Deployment composition

The VideoAnalyzer ingress deployment orchestrates the encoder and decoder. It uses FastAPI integration with @serve.ingress for HTTP endpoints.

Design choices

Why num_cpus=6? The analyzer runs FFmpeg for frame extraction. Each FFmpeg process uses FFMPEG_THREADS=2, and we run up to NUM_WORKERS=3 concurrent processes. So 2 × 3 = 6 CPUs ensures FFmpeg doesn’t contend for CPU during parallel chunk extraction.

Why max_ongoing_requests=4? The encoder has max_ongoing_requests=2. We want the analyzer to stay ahead: while 2 videos are encoding, we download and chunk 2 more videos so they’re ready when encoder slots free up. This keeps the GPU pipeline saturated without excessive memory from queued requests.

Why cache the S3 client? Creating a new aioboto3 client per request adds overhead (connection setup, credential resolution). Caching the client in __init__ and reusing it across requests amortizes this cost. The client is thread-safe and handles connection pooling internally.

Why encode in parallel but decode serially? Encoding is stateless—each chunk’s frames go through SigLIP independently, so we fire all chunks concurrently with asyncio.gather. Decoding requires temporal ordering—the EMA for scene detection must process chunks in order (chunk 0’s EMA state feeds into chunk 1). The VideoAnalyzer calls the decoder serially, passing EMA state from each response to the next request. This explicit state passing ensures correct scene detection even when multiple decoder replicas exist under autoscaling.
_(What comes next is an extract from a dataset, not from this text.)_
0.3333, 0.2267], ["Ga", 0.8333, 0.6667, 0.2267], ["Ga", 0.8333, 0.1667, 0.2267], ["N", 0.1667, 0.6667, 0.2406], ["N", 0.3333, 1.0, 0.2406], ["N", 0.1667, 0.1667, 0.2406], ["N", 0.3333, 0.5, 0.2406], ["N", 0.5, 0.8333, 0.2406], ["N", 0.5, 0.3333, 0.2406], ["N", 0.6667, 0.6667, 0.2406], ["N", 0.8333, 1.0, 0.2406], ["N", 0.6667, 0.1667, 0.2406], ["N", 0.8333, 0.5, 0.2406], ["N", 0.0, 0.8333, 0.2406], ["N", 1.0, 0.3333, 0.2406], ["H", 0.3333, 1.0, 0.2629], ["H", 0.1667, 0.1667, 0.2629], ["H", 0.3333, 0.5, 0.2629], ["H", 0.5, 0.8333, 0.2629], ["H", 0.6667, 0.6667, 0.2629], ["H", 0.6667, 0.1667, 0.2629], ["H", 0.8333, 0.5, 0.2629], ["H", 0.0, 0.8333, 0.2629], ["H", 1.0, 0.3333, 0.2629], ["O", 0.8214, 0.2272, 0.9091], ["O", 0.3462, 0.1384, 0.7603], ["O", 0.6666, 0.4694, 0.8974], ["O", 0.2936, 0.7947, 0.7052], ["Hf", 0.7019, 0.7049, 0.9369], ["N", 0.5394, 0.5184, 0.955], ["Hf", 0.5059, 0.7044, 0.7728], ["La", 0.0042, 0.2199, 0.8569], ["La", 0.3408, 0.5165, 0.9238], ["N", 0.6806, 0.3685, 0.7073], ["O", 0.3242, 0.6595, 0.6537], ["Hf", 0.6732, 0.5022, 0.675], ["O", 0.2028, 0.9907, 0.7044], ["O", 0.0047, 0.004, 0.651], ["N", 0.8109, 0.4907, 0.8427], ["La", 0.1047, 0.5891, 0.6824], ["Hf", 0.6724, 0.2809, 0.8211], ["O", 0.2345, 0.3146, 0.8283], ["O", 0.2973, 0.9593, 0.9037], ["Hf", 0.94, 0.2067, 0.7051], ["O", 0.087, 0.3981, 0.7167], ["Hf", 0.9415, 0.2714, 0.7783], ["O", 0.3302, 0.9615, 0.8448], ["O", 0.9289, 0.5016, 0.9042], ["O", 0.107, 0.0697, 0.8756], ["O", 0.1521, 0.2291, 0.7661], ["Hf", 0.9845, 0.3606, 0.9359], ["O", 0.8331, 0.647, 0.6516], ["O", 0.0519, 0.9272, 0.7551], ["O", 0.9236, 0.1356, 0.8085], ["Hf", 0.3025, 0.228, 0.7964], ["O", 0.5571, 0.2262, 0.8598], ["O", 0.0648, 0.7278, 0.8665], ["N", 0.8254, 0.3639, 0.7881], ["La", 0.9457, 0.8494, 0.6837], ["O", 0.3817, 0.4791, 0.7822], ["O", 0.1691, 0.043, 0.8138], ["O", 0.1603, 0.8193, 0.6535], ["O", 0.8827, 0.7402, 0.9092], ["Hf", 0.4134, 0.8808, 0.8131], ["O", 0.9633, 0.4585, 0.6496], ["O", 0.3414, 0.7249, 0.8887], ["O", 0.3721, 0.32, 0.9071], ["O", 0.6513, 0.6563, 0.8536], ["O", 0.8311, 0.1713, 0.7418], ["Hf", 0.828, 0.6583, 0.8663], ["Hf", 0.655, 0.1209, 0.9403], ["O", 0.3336, 0.153, 0.6536], ["Hf", 0.7538, 0.3411, 0.884], ["O", 0.4684, 0.8695, 0.7689], ["Hf", 0.3254, 0.9492, 0.6792], ["Hf", 0.309, 0.3028, 0.6716], ["O", 0.8021, 0.171, 0.6753], ["O", 0.9872, 0.6648, 0.7194], ["O", 0.1053, 0.4018, 0.8982], ["La", 0.9128, 0.9039, 0.7934], ["La", 0.7784, 0.5662, 0.7446], ["O", 0.7073, 0.6522, 0.7046], ["Hf", 0.3445, 0.8345, 0.933], ["Hf", 0.2419, 0.4319, 0.7468], ["N", 0.1229, 0.4632, 0.7809], ["Hf", 0.6456, 0.2067, 0.6782], ["O", 0.9682, 0.4993, 0.962], ["Hf", 0.4716, 0.0289, 0.8782], ["Hf", 0.1332, 0.5985, 0.8807], ["O", 0.5707, 0.694, 0.9052], ["Hf", 0.5144, 0.7302, 0.8639], ["La", 0.1677, 0.7946, 0.7517], ["O", 0.3583, 0.5311, 0.8617], ["O", 0.158, 0.6535, 0.9238], ["O", 0.2896, 0.3119, 0.7149], ["O", 0.8422, 0.1894, 0.9619], ["O", 0.9308, 0.8287, 0.8395], ["O", 0.5013, 0.3169, 0.8108], ["O", 0.6517, 0.338, 0.6481], ["O", 0.0957, 0.4915, 0.8408], ["O", 0.6924, 0.8423, 0.9606], ["Hf", 0.1776, 0.1053, 0.7342], ["O", 0.6578, 0.2985, 0.9607], ["O", 0.1633, 0.3216, 0.6531], ["La", 0.1754, 0.072, 0.9266], ["O", 0.6753, 0.8273, 0.6541], ["O", 0.4004, 0.6178, 0.7344], ["O", 0.5761, 0.2017, 0.9109], ["O", 0.2055, 0.7469, 0.8034], ["La", 0.5054, 0.7092, 0.6843], ["La", 0.5723, 0.1378, 0.7522], ["N", 0.4853, 0.4797, 0.6582], ["N", 0.4455, 0.7079, 0.8163], ["O", 0.0012, 0.0731, 0.7111], ["O", 0.7964, 0.2424, 0.851], ["O", 0.5551, 0.0917, 0.8023], ["O", 0.5416, 0.9235, 0.852], ["O", 0.6981, 0.7455, 0.7702], ["O", 0.5417, 0.9548, 0.9123], ["O", 0.5009, 0.0229, 0.6521], ["O", 0.3621, 0.6933, 0.9587], ["Hf", 0.5262, 0.3433, 0.935], ["O", 0.3626, 0.1984, 0.9595], ["La", 0.4797, 0.4032, 0.8599], ["Hf", 0.9802, 0.5515, 0.8096], ["Hf", 0.1369, 0.9372, 0.852], ["O", 0.4786, 0.9895, 0.9632], ["O", 0.1459, 0.3591, 0.9573], ["O", 0.9446, 0.6709, 0.7831], ["O", 0.4994, 0.0729, 0.7065], ["Hf", 0.268, 0.5088, 0.8175], ["Hf", 0.9854, 0.6661, 0.9364], ["O", 0.8389, 0.6629, 0.9629], ["O", 0.1617, 0.8333, 0.9574], ["O", 0.0139, 0.0066, 0.959]]}, "definitions": "The barrier for holes is the channel's valence edge less the insulator's, and that for electrons is the insulator's conduction edge less the channel's. By our own rule, the glass's valence edge passes over one filled level for every 20 anions, which in oxides usually puts it 0.2 to 0.7 eV under the highest, and with nitrogen can put it further. Its conduction edge passes over up to as many empty levels that are spread over fewer than ten atoms.", "run_times": ["r²SCAN and HSE06 on the channel's crystal (4 atoms): 11 s on 16 vCPUs (Intel Xeon).", "melt, quench and vibrations of the glass with PET-MAD, 6 runs (94 atoms): 1,290 to 2,328 s each on 4 vCPUs (AMD EPYC, Intel Xeon).", "r²SCAN relaxation of the glass in the DFT code, 6 runs (94 atoms): 141 to 1,200 s each on 16 vCPUs (AMD EPYC, Intel Xeon).", "levels of the glass in the DFT code, once with HSE06 and twice with dielectric-dependent PBE0, 6 runs (94 atoms): 397 to 1,052 s each on 16 vCPUs (AMD EPYC, Intel Xeon).", "melt and quench of the insulator on the channel with PET-MAD, 10 runs (279 atoms): 992 to 2,519 s each on 16 vCPUs (AMD EPYC, Intel Xeon).", "r²SCAN relaxation of the stack in the DFT code, 10 runs (369 atoms): 475 to 1,015 s each on 16 vCPUs (AMD EPYC, Intel Xeon)."]}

from app import VideoAnalyzer

print(inspect.getsource(VideoAnalyzer.func_or_class))

@serve.deployment(
    # setting this to twice that of the encoder. So that requests can complete the
    # upfront CPU work and be queued for GPU processing.
    num_replicas="auto",
    ray_actor_options={"num_cpus": FFMPEG_THREADS},
    max_ongoing_requests=4,
    autoscaling_config={
        "min_replicas": 2,
        "max_replicas": 20,
        "target_num_ongoing_requests": 2,
    },
)
@serve.ingress(fastapi_app)
class VideoAnalyzer:
    """
    Main ingress deployment that orchestrates VideoEncoder and MultiDecoder.
    
    Encoder refs are passed directly to decoder; Ray Serve resolves dependencies.
    Downloads video from S3 to temp file for fast local processing.
    """
    
    def __init__(self, encoder: VideoEncoder, decoder: MultiDecoder):
        self.encoder = encoder
        self.decoder = decoder
        self._s3_session = aioboto3.Session()
        self._s3_client = None  # Cached client for reuse across requests
        logger.info("VideoAnalyzer ready")
    
    async def _get_s3_client(self):
        """Get or create a reusable S3 client."""
        if self._s3_client is None:
            self._s3_client = await self._s3_session.client("s3").__aenter__()
        return self._s3_client
    
    async def _download_video(self, s3_uri: str) -> Path:
        """Download video from S3 to temp file. Returns local path."""
        bucket, key = parse_s3_uri(s3_uri)
        
        # Create temp file with video extension
        suffix = Path(key).suffix or ".mp4"
        temp_file = tempfile.NamedTemporaryFile(suffix=suffix, delete=False)
        temp_path = Path(temp_file.name)
        temp_file.close()
        
        s3 = await self._get_s3_client()
        await s3.download_file(bucket, key, str(temp_path))
        
        return temp_path

    def _aggregate_results(
        self,
        chunk_results: list[dict],
        top_k_tags: int = 5,
    ) -> dict:
        """
        Aggregate results from multiple chunks.
        
        Strategy:
        - Tags: Average scores across chunks, return top-k
        - Caption: Return the one with highest score across all chunks
        """
        # Aggregate tag scores
        tag_scores = defaultdict(list)
        for result in chunk_results:
            for tag in result["tags"]:
                tag_scores[tag["text"]].append(tag["score"])
        
        # Average tag scores and sort
        aggregated_tags = [
            {"text": text, "score": np.mean(scores)}
            for text, scores in tag_scores.items()
        ]
        aggregated_tags.sort(key=lambda x: x["score"], reverse=True)
        top_tags = aggregated_tags[:top_k_tags]
        
        # Best caption across all chunks
        best_caption = max(
            (r["retrieval_caption"] for r in chunk_results),
            key=lambda x: x["score"],
        )
        
        return {
            "tags": top_tags,
            "retrieval_caption": best_caption,
        }
    
    def _encode_chunk(self, frames: np.ndarray, use_batching: bool = False) -> DeploymentResponse:
        """Encode a single chunk's frames to embeddings. Returns DeploymentResponse ref."""
        return self.encoder.remote(frames, use_batching=use_batching)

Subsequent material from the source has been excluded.